#### [What is needed]
Among the lines below, copy exactly those from the one with "## Si DB backed" through the one with "remark: this method missed its lab check on", counting both ends.

#### [Available records]
────────────────

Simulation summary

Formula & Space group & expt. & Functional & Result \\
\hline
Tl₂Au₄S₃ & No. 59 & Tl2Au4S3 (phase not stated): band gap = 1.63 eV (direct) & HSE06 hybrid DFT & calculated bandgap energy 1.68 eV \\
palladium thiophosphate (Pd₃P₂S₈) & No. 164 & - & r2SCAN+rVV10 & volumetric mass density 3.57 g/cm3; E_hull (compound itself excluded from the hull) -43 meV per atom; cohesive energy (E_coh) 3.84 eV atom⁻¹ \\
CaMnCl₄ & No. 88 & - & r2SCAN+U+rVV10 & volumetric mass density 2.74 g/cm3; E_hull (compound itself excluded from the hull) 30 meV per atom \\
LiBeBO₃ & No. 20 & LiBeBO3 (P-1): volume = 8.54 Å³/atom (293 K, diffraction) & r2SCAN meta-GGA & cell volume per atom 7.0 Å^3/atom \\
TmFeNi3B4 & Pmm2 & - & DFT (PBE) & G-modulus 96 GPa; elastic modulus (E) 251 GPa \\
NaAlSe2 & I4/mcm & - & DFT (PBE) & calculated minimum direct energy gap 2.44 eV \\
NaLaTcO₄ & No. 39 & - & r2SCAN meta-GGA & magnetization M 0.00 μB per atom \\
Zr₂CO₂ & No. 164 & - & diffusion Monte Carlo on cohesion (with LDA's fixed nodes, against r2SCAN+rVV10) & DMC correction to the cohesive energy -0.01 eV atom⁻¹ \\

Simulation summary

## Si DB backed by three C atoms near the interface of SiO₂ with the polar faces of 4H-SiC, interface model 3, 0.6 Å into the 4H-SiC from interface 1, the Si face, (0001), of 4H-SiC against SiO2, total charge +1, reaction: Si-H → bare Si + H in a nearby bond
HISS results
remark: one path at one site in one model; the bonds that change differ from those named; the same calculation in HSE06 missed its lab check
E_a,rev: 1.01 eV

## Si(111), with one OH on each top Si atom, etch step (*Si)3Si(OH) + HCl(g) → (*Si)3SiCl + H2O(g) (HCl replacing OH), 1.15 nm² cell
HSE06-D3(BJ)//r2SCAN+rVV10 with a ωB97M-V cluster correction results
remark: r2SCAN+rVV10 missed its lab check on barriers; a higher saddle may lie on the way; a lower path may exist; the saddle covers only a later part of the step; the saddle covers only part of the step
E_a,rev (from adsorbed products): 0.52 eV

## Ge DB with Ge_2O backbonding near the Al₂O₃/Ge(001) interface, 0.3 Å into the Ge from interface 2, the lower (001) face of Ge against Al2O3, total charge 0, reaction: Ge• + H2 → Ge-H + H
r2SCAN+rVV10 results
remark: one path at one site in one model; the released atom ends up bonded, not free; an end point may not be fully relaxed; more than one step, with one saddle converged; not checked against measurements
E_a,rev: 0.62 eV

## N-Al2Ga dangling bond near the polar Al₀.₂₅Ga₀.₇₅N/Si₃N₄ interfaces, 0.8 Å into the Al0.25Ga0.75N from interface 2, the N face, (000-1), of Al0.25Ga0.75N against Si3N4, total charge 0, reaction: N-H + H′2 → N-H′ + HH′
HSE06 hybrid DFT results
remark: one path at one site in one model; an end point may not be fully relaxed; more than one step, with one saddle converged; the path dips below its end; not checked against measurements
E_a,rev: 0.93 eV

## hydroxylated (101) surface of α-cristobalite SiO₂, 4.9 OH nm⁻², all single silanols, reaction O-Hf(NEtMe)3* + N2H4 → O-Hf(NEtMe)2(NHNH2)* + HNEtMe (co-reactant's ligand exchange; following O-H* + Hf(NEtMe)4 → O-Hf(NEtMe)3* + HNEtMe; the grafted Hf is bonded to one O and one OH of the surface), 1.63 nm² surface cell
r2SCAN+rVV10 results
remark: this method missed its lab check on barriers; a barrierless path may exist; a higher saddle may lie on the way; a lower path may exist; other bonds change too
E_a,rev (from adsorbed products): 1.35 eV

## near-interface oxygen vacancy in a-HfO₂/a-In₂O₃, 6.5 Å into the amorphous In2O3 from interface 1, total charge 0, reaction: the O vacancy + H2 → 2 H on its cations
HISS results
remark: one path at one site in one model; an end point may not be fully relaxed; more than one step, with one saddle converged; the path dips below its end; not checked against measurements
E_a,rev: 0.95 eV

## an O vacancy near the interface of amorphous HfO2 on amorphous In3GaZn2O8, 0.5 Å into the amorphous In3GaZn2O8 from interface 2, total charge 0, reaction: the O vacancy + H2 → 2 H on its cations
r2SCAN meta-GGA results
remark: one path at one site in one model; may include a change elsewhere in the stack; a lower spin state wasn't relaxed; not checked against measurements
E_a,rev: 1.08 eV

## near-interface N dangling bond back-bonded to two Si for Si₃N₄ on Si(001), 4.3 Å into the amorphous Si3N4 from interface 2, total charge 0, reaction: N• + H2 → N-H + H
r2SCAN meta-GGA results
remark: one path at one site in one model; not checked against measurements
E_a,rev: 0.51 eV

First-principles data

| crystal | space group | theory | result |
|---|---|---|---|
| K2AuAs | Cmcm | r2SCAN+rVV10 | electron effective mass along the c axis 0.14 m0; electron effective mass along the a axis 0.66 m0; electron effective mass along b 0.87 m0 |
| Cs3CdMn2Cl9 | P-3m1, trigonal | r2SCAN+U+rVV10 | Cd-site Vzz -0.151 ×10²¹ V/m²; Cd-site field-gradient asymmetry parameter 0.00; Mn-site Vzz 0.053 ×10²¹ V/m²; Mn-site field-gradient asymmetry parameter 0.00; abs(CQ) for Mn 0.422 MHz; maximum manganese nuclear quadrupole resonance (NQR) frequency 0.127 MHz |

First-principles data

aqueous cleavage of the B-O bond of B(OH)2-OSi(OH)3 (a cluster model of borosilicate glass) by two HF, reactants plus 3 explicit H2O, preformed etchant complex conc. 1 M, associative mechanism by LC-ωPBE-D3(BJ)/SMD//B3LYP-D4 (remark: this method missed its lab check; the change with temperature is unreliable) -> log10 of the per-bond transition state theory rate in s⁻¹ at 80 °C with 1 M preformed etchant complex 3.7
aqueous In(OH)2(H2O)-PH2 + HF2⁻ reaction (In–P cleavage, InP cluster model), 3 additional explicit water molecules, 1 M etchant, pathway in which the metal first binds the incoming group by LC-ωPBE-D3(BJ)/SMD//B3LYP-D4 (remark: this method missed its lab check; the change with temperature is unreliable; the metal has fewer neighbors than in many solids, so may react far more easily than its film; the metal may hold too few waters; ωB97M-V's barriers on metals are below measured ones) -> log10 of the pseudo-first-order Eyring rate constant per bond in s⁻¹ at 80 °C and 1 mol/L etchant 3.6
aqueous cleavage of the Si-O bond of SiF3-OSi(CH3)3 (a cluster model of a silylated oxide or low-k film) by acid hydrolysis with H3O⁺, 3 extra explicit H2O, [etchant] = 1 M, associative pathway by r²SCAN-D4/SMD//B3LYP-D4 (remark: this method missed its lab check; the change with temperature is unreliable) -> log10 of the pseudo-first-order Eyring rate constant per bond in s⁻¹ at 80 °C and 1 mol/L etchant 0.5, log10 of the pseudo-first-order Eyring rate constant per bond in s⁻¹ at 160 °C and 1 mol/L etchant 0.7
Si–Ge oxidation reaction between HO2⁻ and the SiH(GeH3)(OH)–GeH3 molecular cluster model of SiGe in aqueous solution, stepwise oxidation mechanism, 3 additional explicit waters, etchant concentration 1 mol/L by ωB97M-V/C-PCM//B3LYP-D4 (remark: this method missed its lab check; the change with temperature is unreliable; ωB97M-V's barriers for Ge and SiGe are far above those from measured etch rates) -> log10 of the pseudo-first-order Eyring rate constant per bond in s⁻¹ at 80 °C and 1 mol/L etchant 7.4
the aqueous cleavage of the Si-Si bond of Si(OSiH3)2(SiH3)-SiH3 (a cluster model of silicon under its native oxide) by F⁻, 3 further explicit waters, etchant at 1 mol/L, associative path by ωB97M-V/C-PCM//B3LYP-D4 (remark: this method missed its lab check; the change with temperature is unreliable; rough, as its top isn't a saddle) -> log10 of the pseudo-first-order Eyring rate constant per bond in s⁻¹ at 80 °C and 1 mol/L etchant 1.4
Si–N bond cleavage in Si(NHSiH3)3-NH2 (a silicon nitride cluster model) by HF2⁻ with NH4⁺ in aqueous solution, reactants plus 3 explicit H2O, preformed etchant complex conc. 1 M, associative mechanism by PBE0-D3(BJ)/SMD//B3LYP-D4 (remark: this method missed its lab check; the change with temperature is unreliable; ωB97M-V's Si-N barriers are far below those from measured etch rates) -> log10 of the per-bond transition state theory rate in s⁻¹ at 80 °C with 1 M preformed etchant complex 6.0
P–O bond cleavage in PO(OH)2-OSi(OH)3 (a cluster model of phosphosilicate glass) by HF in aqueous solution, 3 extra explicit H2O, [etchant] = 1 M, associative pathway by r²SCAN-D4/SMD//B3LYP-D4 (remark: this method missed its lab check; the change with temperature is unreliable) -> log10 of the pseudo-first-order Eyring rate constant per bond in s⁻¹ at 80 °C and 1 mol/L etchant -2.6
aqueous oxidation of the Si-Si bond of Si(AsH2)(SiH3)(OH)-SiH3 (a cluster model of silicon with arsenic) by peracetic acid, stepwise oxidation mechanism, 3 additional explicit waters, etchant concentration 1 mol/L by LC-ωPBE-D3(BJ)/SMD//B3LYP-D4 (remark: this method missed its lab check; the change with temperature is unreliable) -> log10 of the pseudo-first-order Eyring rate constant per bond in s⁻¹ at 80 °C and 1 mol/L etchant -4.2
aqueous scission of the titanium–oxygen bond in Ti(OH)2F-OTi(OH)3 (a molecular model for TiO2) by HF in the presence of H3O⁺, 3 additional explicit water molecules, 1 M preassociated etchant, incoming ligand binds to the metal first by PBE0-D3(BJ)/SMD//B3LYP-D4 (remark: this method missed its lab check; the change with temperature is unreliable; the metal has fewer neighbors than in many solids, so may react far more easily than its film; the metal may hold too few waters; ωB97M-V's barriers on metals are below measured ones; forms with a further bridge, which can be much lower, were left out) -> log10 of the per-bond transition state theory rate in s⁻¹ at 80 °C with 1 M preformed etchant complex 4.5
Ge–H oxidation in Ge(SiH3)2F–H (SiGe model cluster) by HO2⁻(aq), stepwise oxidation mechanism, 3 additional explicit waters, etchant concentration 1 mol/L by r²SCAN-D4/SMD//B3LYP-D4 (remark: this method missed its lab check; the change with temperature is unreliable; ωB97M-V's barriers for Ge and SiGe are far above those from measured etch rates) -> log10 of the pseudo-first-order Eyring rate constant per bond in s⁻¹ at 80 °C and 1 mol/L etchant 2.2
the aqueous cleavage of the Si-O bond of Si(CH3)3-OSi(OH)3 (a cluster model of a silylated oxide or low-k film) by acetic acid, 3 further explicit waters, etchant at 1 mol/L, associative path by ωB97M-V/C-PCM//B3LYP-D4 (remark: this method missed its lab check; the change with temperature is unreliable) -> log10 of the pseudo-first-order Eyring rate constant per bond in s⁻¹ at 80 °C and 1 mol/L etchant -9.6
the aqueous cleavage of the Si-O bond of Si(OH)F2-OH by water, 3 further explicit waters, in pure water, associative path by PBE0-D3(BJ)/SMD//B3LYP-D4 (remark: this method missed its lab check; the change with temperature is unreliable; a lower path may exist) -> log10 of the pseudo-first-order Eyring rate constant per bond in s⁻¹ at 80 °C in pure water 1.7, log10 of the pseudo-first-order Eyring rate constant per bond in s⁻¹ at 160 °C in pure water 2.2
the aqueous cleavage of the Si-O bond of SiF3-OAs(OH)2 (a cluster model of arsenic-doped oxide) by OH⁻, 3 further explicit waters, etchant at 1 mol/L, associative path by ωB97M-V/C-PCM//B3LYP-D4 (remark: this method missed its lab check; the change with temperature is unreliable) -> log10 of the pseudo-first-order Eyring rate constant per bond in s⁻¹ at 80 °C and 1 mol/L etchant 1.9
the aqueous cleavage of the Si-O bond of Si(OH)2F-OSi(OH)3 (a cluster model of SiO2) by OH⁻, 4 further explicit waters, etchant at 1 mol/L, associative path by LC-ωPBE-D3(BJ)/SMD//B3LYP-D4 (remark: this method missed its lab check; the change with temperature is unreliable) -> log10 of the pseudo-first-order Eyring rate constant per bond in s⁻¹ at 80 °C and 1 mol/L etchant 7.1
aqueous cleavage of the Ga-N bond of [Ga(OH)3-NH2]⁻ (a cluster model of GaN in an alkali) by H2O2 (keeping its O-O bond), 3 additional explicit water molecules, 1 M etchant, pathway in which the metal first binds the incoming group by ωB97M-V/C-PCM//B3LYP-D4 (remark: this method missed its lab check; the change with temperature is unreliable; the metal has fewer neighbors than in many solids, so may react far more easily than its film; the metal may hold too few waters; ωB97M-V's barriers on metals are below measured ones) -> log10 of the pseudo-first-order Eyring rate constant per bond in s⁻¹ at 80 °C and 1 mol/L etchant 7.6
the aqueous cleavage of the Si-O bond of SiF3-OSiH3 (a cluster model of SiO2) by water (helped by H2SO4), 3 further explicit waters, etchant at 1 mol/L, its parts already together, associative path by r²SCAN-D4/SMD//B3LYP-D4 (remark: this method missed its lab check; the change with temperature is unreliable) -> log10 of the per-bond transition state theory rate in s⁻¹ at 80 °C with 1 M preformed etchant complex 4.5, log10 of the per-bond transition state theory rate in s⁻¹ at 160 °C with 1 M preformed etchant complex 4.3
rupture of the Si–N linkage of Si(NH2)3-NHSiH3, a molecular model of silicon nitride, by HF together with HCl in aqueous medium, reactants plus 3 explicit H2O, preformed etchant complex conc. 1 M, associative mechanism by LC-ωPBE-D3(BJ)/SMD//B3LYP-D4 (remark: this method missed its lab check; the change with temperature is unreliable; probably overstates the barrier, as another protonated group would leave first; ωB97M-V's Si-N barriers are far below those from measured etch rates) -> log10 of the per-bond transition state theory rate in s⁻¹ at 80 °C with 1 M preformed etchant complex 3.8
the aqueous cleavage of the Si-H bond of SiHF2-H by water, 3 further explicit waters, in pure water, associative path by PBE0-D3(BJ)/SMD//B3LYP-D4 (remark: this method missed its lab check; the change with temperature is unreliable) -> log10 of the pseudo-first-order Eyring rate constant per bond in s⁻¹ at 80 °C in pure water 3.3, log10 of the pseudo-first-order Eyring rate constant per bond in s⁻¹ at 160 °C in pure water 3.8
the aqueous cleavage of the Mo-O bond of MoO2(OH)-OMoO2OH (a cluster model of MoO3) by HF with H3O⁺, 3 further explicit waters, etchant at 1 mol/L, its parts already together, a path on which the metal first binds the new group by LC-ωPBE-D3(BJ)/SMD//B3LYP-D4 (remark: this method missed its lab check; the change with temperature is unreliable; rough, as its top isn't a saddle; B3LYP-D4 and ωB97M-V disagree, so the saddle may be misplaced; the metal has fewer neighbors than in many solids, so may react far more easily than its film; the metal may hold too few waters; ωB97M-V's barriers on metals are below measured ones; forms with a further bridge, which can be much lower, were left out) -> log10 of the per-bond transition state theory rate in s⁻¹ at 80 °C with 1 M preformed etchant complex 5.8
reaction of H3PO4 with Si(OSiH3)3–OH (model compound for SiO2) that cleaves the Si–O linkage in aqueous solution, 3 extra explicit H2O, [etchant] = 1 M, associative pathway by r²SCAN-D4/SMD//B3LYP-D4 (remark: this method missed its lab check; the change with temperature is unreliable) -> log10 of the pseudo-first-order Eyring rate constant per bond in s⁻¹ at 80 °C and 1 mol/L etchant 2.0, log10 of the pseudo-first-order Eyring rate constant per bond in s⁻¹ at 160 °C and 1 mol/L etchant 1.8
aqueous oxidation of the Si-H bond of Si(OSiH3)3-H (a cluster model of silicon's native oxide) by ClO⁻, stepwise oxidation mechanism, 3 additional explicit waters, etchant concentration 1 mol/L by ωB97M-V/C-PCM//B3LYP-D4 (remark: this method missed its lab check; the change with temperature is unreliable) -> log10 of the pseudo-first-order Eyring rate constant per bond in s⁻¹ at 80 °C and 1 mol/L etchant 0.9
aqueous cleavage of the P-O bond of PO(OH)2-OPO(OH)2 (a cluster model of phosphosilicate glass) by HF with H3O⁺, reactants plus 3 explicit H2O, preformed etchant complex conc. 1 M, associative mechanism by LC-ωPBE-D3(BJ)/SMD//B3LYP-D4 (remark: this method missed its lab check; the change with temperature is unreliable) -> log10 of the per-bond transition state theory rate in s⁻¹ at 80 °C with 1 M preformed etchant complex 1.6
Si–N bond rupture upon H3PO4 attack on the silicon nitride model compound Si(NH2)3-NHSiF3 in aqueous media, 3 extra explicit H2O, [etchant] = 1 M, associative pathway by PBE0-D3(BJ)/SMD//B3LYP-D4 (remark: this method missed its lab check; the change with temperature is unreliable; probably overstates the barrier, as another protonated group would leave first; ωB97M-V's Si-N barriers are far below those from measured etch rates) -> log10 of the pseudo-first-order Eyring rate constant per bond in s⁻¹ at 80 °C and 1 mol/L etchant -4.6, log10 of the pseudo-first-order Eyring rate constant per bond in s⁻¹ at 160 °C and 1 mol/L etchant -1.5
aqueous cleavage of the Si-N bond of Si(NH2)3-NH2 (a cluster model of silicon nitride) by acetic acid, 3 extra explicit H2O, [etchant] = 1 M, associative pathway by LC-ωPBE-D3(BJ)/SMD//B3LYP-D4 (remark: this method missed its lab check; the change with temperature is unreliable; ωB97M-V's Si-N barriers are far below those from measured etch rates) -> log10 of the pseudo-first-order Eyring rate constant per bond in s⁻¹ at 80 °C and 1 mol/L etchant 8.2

────────────────

#### [Output below]
## Si DB backed by three C atoms near the interface of SiO₂ with the polar faces of 4H-SiC, interface model 3, 0.6 Å into the 4H-SiC from interface 1, the Si face, (0001), of 4H-SiC against SiO2, total charge +1, reaction: Si-H → bare Si + H in a nearby bond
HISS results
remark: one path at one site in one model; the bonds that change differ from those named; the same calculation in HSE06 missed its lab check
E_a,rev: 1.01 eV

## Si(111), with one OH on each top Si atom, etch step (*Si)3Si(OH) + HCl(g) → (*Si)3SiCl + H2O(g) (HCl replacing OH), 1.15 nm² cell
HSE06-D3(BJ)//r2SCAN+rVV10 with a ωB97M-V cluster correction results
remark: r2SCAN+rVV10 missed its lab check on barriers; a higher saddle may lie on the way; a lower path may exist; the saddle covers only a later part of the step; the saddle covers only part of the step
E_a,rev (from adsorbed products): 0.52 eV

## Ge DB with Ge_2O backbonding near the Al₂O₃/Ge(001) interface, 0.3 Å into the Ge from interface 2, the lower (001) face of Ge against Al2O3, total charge 0, reaction: Ge• + H2 → Ge-H + H
r2SCAN+rVV10 results
remark: one path at one site in one model; the released atom ends up bonded, not free; an end point may not be fully relaxed; more than one step, with one saddle converged; not checked against measurements
E_a,rev: 0.62 eV

## N-Al2Ga dangling bond near the polar Al₀.₂₅Ga₀.₇₅N/Si₃N₄ interfaces, 0.8 Å into the Al0.25Ga0.75N from interface 2, the N face, (000-1), of Al0.25Ga0.75N against Si3N4, total charge 0, reaction: N-H + H′2 → N-H′ + HH′
HSE06 hybrid DFT results
remark: one path at one site in one model; an end point may not be fully relaxed; more than one step, with one saddle converged; the path dips below its end; not checked against measurements
E_a,rev: 0.93 eV

## hydroxylated (101) surface of α-cristobalite SiO₂, 4.9 OH nm⁻², all single silanols, reaction O-Hf(NEtMe)3* + N2H4 → O-Hf(NEtMe)2(NHNH2)* + HNEtMe (co-reactant's ligand exchange; following O-H* + Hf(NEtMe)4 → O-Hf(NEtMe)3* + HNEtMe; the grafted Hf is bonded to one O and one OH of the surface), 1.63 nm² surface cell
r2SCAN+rVV10 results
remark: this method missed its lab check on barriers; a barrierless path may exist; a higher saddle may lie on the way; a lower path may exist; other bonds change too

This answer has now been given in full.